• **Exercise**:
Use the news report on the Russian attack on Ukraine's power grid to answer these questions.
1. How many ballistic missiles did Russia fire overnight, according to Volodymyr Zelenskiy?
2. At what kind of site in the Kharkiv region were four people killed?
3. What was the daytime temperature in the capital?

Four killed as Russia launches another big attack on Ukraine’s power grid

Russia is ‘weaponising winter’, say Ukrainian officials

Emergency services personnel work to extinguish a fire following a Russian attack in Kharkiv, Ukraine. Photograph: Ukrainian Emergency Service via AP
Emergency services personnel work to extinguish a fire following a Russian attack in Kharkiv, Ukraine. Photograph: Ukrainian Emergency Service via AP

Russia launched a second major drone and missile bombardment of Ukraine in four days, officials said, aiming again at the power grid and apparently snubbing US-led peace efforts as the war approaches the four-year mark.

Russia fired almost 300 drones, 18 ballistic missiles and seven cruise missiles at eight regions overnight, Ukrainian president Volodymyr Zelenskiy said on social media.

One strike in the northeastern Kharkiv region killed four people at a mail depot, and several hundred thousand households were without power in the Kyiv region, Mr Zelenskiy said.

The daytime temperature in the capital was -12 degrees. The streets were covered with ice, and the city rumbled with the noise from generators.

• **Supplied material**:
-0.53, "HSE06": -0.35, "DD-PBE0": 0.07, "HISS": 0.0, "HSE06, relaxed": -0.32}, "of_which_the_images'_correction_in_r²SCAN_eV": 0.12, "to_add_for_a_free_energy_eV": {"for its H, against 0.05 bar of H₂": {"100 °C": 0.44, "250 °C": 0.56, "400 °C": 0.69}}}, {"charge": "0", "starting_structures": "2, of which 1 gave electrons to the conduction band", "hydrogen_is": "H on metal", "hydrogen": [{"nearest_O_Å": 2.26, "its_metals": "Zn at 1.76 Å (5 O)", "Bader_charge_e": -0.08}], "from_the_chosen_site_Å": 3.23, "film's_change": {"furthest_move": "O by 0.15 Å"}, "formation_energy_eV": {"r²SCAN": 2.06, "HSE06": 2.31, "DD-PBE0": 2.32, "HISS": 2.36, "HSE06, relaxed": 2.29}}, {"charge": "−1", "searched_as": "H⁻ on metal", "starting_structures": "45, of which 5 went to another place or bonding and 8 gave electrons to the conduction band", "hydrogen_is": "H on metal", "hydrogen": [{"nearest_O_Å": 2.585, "its_metals": "Zn at 1.56 Å (3 O)", "Bader_charge_e": -0.41}], "from_the_chosen_site_Å": 3.37, "film's_change": {"furthest_move": "O by 0.71 Å", "move_over_0.5_Å": "1 O", "bonds_broken": "2 Zn–O"}, "atoms_within_3.5_Å_xyz": "H 0.00 0.00 0.00; Zn -1.19 1.00 0.14; Ga 2.19 1.19 -0.56; O 0.73 2.05 -1.40; O -1.72 0.04 2.03; Ga -0.64 -1.51 2.13; O 2.69 -0.49 0.15; O -1.15 -0.35 -2.50; O 0.90 -0.63 2.77; O 1.84 2.01 1.25; O 0.33 -2.78 1.27; Ga -0.26 -1.97 -2.40; O -3.12 0.22 -0.27; Ga 1.08 1.14 2.73; Zn -0.11 1.18 -2.99; Zn 2.16 -1.81 1.76; O 1.30 -2.56 -1.69; O 2.49 0.01 -2.29; O -2.17 2.64 0.40", "H's_wavenumbers_cm⁻¹": [1723, 749, 570], "highest_filled_Kohn–Sham_level_with_over_8%_on_H,_where_near_or_over_the_valence_edge_eV": {"r²SCAN": -1.13, "HSE06": -2.04, "DD-PBE0": -3.02, "HISS": -2.84, "HSE06, relaxed": -2.06}, "formation_energy_eV": {"r²SCAN": 1.11, "HSE06": 0.96, "DD-PBE0": 0.5, "HISS": 0.47, "HSE06, relaxed": 0.92}, "of_which_the_images'_correction_in_r²SCAN_eV": 0.13, "to_add_for_a_free_energy_eV": {"for its H, against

• **Exercise answer**:
1. 18
2. A mail depot
3. -12 degrees